Türkiye turns into center of attraction for global investments
People take scenic photos near the Golden Horn, Istanbul, Turkiye, May 11, 2024. (Reuters Photo)


Türkiye is moving forward to becoming a center of attraction for global investments as the nation has captivated the interest of many international carmakers thanks to the various projects and production programs implemented in recent years.

The country plays an active role in global supply chains as numerous factories are being established, and the nation’s advantageous geographical location and its young and qualified workforce attract global brands to invest and turn Türkiye into a research and development base.

For instance, Chinese electric vehicle (EV) maker BYD, which also happens to be the largest EV maker worldwide, invested $1 billion (TL 33.9 billion) in Türkiye, ushering in a new era in the nation’s automotive industry by setting off a "domino effect" for other companies in many sectors, but especially in automobiles, to follow suit and invest in Türkiye.

BYD’s investment is expected to create jobs for 5,000 people directly and 25,000 indirectly by producing EVs and exporting them from Türkiye while providing many opportunities for investments in other sectors with supply links with the automotive industry.

As the technology trends of the world change and develop, Türkiye keeps pace with its rapid advancements, as the nation has built its own research and development, as well as an innovation ecosystem, from the ground up, thereby putting Türkiye on the world map.

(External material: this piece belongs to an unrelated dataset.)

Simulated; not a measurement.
{"material": "amorphous Fe₃₉Co₃₁B₂₀Al₁₀", "nominal_atomic_percent": {"Al": 10.0, "B": 20.0, "Co": 31.0, "Fe": 39.0}, "how_its_cells_were_made": "The learned potential PET-OMat-S 1.0 cooled 4 melts of about 100 atoms (starting temperature 2600 to 3000 K) at 72 to 81 K/ps, with its pressure corrected to DFT's, to 45% of their starting temperature, and then to 300 K in a few ps. VASP, in r²SCAN at one k-point, with collinear spin from a ferromagnetic start, then relaxed each glass's atoms and volume at 0 K. So fast a quench leaves more disorder than a real glass has, and the composition may really crystallise or unmix.", "cell": "Number 2 of 4. One cell's values scatter about the glass's.", "atoms_in_the_cell": {"Al": 10, "B": 20, "Co": 32, "Fe": 40}, "structure": {"method": "A learned potential's quench, relaxed in r²SCAN by VASP.", "cubic_cell_side_angstrom": 10.221, "positions_angstrom": {"Al": [[7.44, 9.78, 2.58], [4.99, 0.01, 1.53], [4.78, 2.85, 7.84], [2.94, 0.65, 8.51], [7.12, 9.65, 9.99], [2.81, 8.9, 6.41], [0.2, 5.19, 7.84], [9.11, 7.81, 8.21], [8.47, 1.67, 6.2], [0.97, 6.16, 3.79]], "B": [[8.87, 4.08, 6.36], [2.72, 9.52, 2.7], [4.11, 4.29, 9.55], [7.39, 3.97, 9.06], [0.4, 0.98, 5.49], [1.9, 3.89, 4.47], [7.16, 7.56, 2.89], [8.69, 7.66, 5.84], [10.03, 6.68, 1.93], [1.69, 2.03, 1.26], [5.04, 9.46, 7.96], [3.86, 1.67, 4.73], [5.53, 10.2, 5.0], [7.17, 7.99, 6.73], [8.48, 3.69, 2.73], [9.64, 9.33, 2.21], [5.72, 6.71, 6.72], [4.93, 6.86, 4.81], [8.91, 5.78, 0.85], [5.02, 2.43, 1.73]], "Co": [[2.29, 1.0, 6.17], [3.27, 2.53, 0.07], [7.69, 5.93, 6.92], [9.29, 3.09, 8.32], [6.1, 7.88, 1.19], [7.12, 3.54, 7.14], [3.64, 10.02, 4.39], [3.82, 8.08, 1.75], [3.49, 6.65, 6.07], [9.37, 5.79, 5.31], [0.78, 1.19, 9.88], [6.51, 3.83, 2.34], [5.27, 8.58, 6.1], [1.86, 6.92, 7.9], [3.3, 3.24, 5.85], [4.58, 0.7, 6.64], [7.8, 2.02, 3.64], [8.43, 5.63, 9.18], [9.08, 0.21, 8.68], [0.61, 7.54, 5.97], [1.23, 8.13, 2.09], [5.49, 8.56, 3.58], [0.49, 1.23, 7.54], [4.48, 6.3, 0.01], [5.2, 0.87, 9.26], [5.63, 1.16, 3.42], [1.72, 5.22, 5.97], [4.17, 4.35, 1.52], [8.94, 0.64, 0.94], [6.98, 9.95, 7.46], [3.42, 5.02, 7.78], [3.39, 5.27, 4.05]], "Fe": [[5.77, 5.24, 8.4], [0.1, 9.09, 0.14], [5.76, 3.3, 10.15], [7.49, 9.49, 5.08], [2.66, 10.14, 0.64], [1.19, 9.36, 4.36], [1.63, 1.91, 4.08], [6.73, 5.63, 0.63], [9.93, 3.81, 4.17], [4.17, 7.45, 8.11], [10.0, 2.34, 2.15], [6.53, 7.51, 8.75], [0.64, 3.13, 6.19], [1.0, 0.33, 2.18], [0.36, 6.58, 10.08], [2.05, 3.1, 8.14], [8.37, 3.58, 0.6], [5.45, 6.01, 2.89], [3.32, 1.53, 2.49], [7.39, 4.22, 4.66], [2.28, 5.1, 9.91], [6.92, 1.66, 1.23], [6.97, 6.86, 4.82], [2.56, 6.14, 1.84], [0.06, 4.71, 1.87], [4.68, 3.39, 3.76], [6.01, 2.23, 5.56], [5.27, 4.82, 5.84], [3.1, 7.7, 3.95], [9.61, 9.55, 6.33], [9.46, 0.47, 3.9], [8.26, 5.76, 2.85], [4.59, 8.87, 9.84], [8.49, 7.82, 1.16], [7.36, 1.8, 8.96], [0.63, 3.51, 10.14], [1.1, 9.14, 8.22], [9.2, 8.0, 3.77], [2.05, 3.73, 2.37], [2.39, 7.8, 9.99]]}}, "density": {"method": "The volume that VASP's r²SCAN gave after the learned potential's quench.", "known_error": "Against 31 measured amorphous metals it was 3% high on average, and its root-mean-square error in a change was 9%.", "g_per_cm3": 7.16}}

Namely, the installation of fast charging stations has been supported under the leadership of the Ministry of Industry and Technology, paving the way for the widespread use of environmentally friendly electric vehicles across the country.

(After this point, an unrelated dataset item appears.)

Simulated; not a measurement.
{"formula": "Al(OH)2Br·2H2O", "space_group": "C2/c", "property": "electronic permittivity and Born charges", "method": {"name": "HSE06 perturbation theory, with the ions held, on the structure from r²SCAN+rVV10", "program": "dft", "known_error": "In our tests of HSE06 on 19 crystals without moments, the electronic permittivity was typically 2% from the measured one, and at worst 35% too low, but no tested crystal was molecular or hydrogen-bonded."}, "notes": ["The indices and the reflectance, at normal incidence, hold well below the gap and above the vibrations, and the polarisability is by Clausius and Mossotti's relation. A single permittivity is a mean over directions, and the single index and the reflectance follow from the mean electronic permittivity. The principal indices are listed lowest first, and the birefringence is their spread.", "Tensors have x along a and y in the plane of a and b, and a Born tensor is that of the atom at its site's listed position, with a row for each direction of the field. An element's sites are numbered in the structure's order.", "The structure's stability wasn't tested in HSE06.", "The remaining notes are on the crystal's structure and ground state.", "The gap in r²SCAN+rVV10 is typically 20 to 30% too narrow, by our tests."], "structure": {"cell": {"a": 9.068, "b": 13.168, "c": 5.142, "beta": 122.93}, "sites": [["Al", "4e", 0, 0.0502, 0.25], ["O", "8f", 0.1312, 0.0403, 0.6764], ["O", "8f", 0.1448, 0.1639, 0.2708], ["H", "8f", 0.0902, 0.2162, 0.1094], ["H", "8f", 0.2386, 0.0741, 0.8271], ["H", "8f", 0.2576, 0.1493, 0.2962], ["Br", "4e", 0, 0.6553, 0.25]], "relaxed_in": "r²SCAN+rVV10", "starting_structure": "a measured one from the Crystallography Open Database"}, "values": {"electronic_permittivity": 2.4, "refractive_index": 1.55, "principal_refractive_indices": [1.528, 1.53, 1.587], "birefringence": 0.059, "reflectance_below_the_gap": 0.046, "electronic_polarisability_Å3_per_formula_unit": 9.78, "electronic_permittivity_tensor": [[2.48, 0, 0.07], [0, 2.34, 0], [0.07, 0, 2.38]], "born_charges_e": [{"site": "Al", "mean": 2.95, "tensor": [[2.96, 0, -0.14], [0, 2.96, 0], [-0.3, 0, 2.92]]}, {"site": "O1", "mean": -1.47, "tensor": [[-1.38, -0.25, -0.06], [-0.27, -1.34, -0.06], [-0.05, -0.08, -1.67]]}, {"site": "O2", "mean": -1.18, "tensor": [[-1.36, -0.12, -0.08], [-0.15, -1.25, 0.22], [-0.02, 0.26, -0.95]]}, {"site": "H1", "mean": 0.6, "tensor": [[0.29, -0.02, 0.01], [-0.03, 0.8, -0.44], [0.02, -0.44, 0.73]]}, {"site": "H2", "mean": 0.54, "tensor": [[0.48, 0.14, 0.23], [0.14, 0.47, 0.23], [0.23, 0.22, 0.67]]}, {"site": "H3", "mean": 0.6, "tensor": [[1.14, -0.06, 0.04], [0.02, 0.33, 0.05], [0.04, 0.05, 0.32]]}, {"site": "Br", "mean": -1.14, "tensor": [[-1.3, 0, -0.12], [0, -0.98, 0], [-0.14, 0, -1.13]]}]}, "ground_state": {"method": "r²SCAN+rVV10", "program": "dft", "energy_above_hull_meV_per_atom": 3, "magnetic_order": "none"}, "run_times": {"this_property": ["HSE06 single point (24 atoms, 12 k-points): 11 s on 16 vCPUs (Intel Xeon).", "HSE06 DFPT permittivity and Born charges with their ground state (24 atoms, 12 k-points, further k-points of its own for the field's response): 54 s on 16 vCPUs (Intel Xeon).", "Together these used 17 vCPU-minutes."]}}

With the support provided by the ministry, the network has been expanded to reach 20,900 charging points, 7,600 of which are fast chargers. Additionally, the rapid charging infrastructure has been increased fivefold in one year.

BYD, other carmakers' interest

The Turkish government imposed additional customs duties on Chinese combustion engine and hybrid passenger cars to protect and boost the country’s domestic market, which bore fruit as Chinese carmakers announced their investment plans in Türkiye.

After BYD, the Chinese carmaker Chery came to the fore with investments in Türkiye, as the firm has been in the country for some time.

Additionally, EV makers Skywell and MG continue their investments in Türkiye, while the Chinese carmaker DFSK’s Turkish team started training for the company’s European operations.

Meanwhile, Chinese battery maker Ganfeng Lithium also signed an agreement with the Turkish firm Yiğit Akü to invest $500 million in Türkiye.

The deal was inked to expand the market reach of the two companies and to jointly promote international trade in lithium-ion batteries, battery modules, and more via establishing a joint venture in Türkiye, according to Yiğit Akü’s statement on the Public Disclosure Platform (KAP).

All this is expected to reflect further on foreign direct investment (FDI) in Türkiye as authorities aim to increase Türkiye's share of global investments in the coming years.

Commenting on Anadolu Agency's (AA) report, Treasury and Finance Minister Mehmet Şimşek pointed out related statistics regarding the investments in the country.

"Large global companies choose our country for their electric vehicle, battery and logistics investments," he said in a post on X on Wednesday.

"A total of $266.9 billion of direct investment inflow was realized in the 2003-2024 June period," he added.

"Our share of global direct investments, which was 0.2% before 2003, increased to 0.9% in 2003-2023. Our target in our International Direct Investment Strategy is to increase this rate to 1.5% by 2028," the minister said.

"With our program's twin transformation policies and high value-added production, we will transform our country into a larger production base, increasing our growth potential and the welfare of our citizens."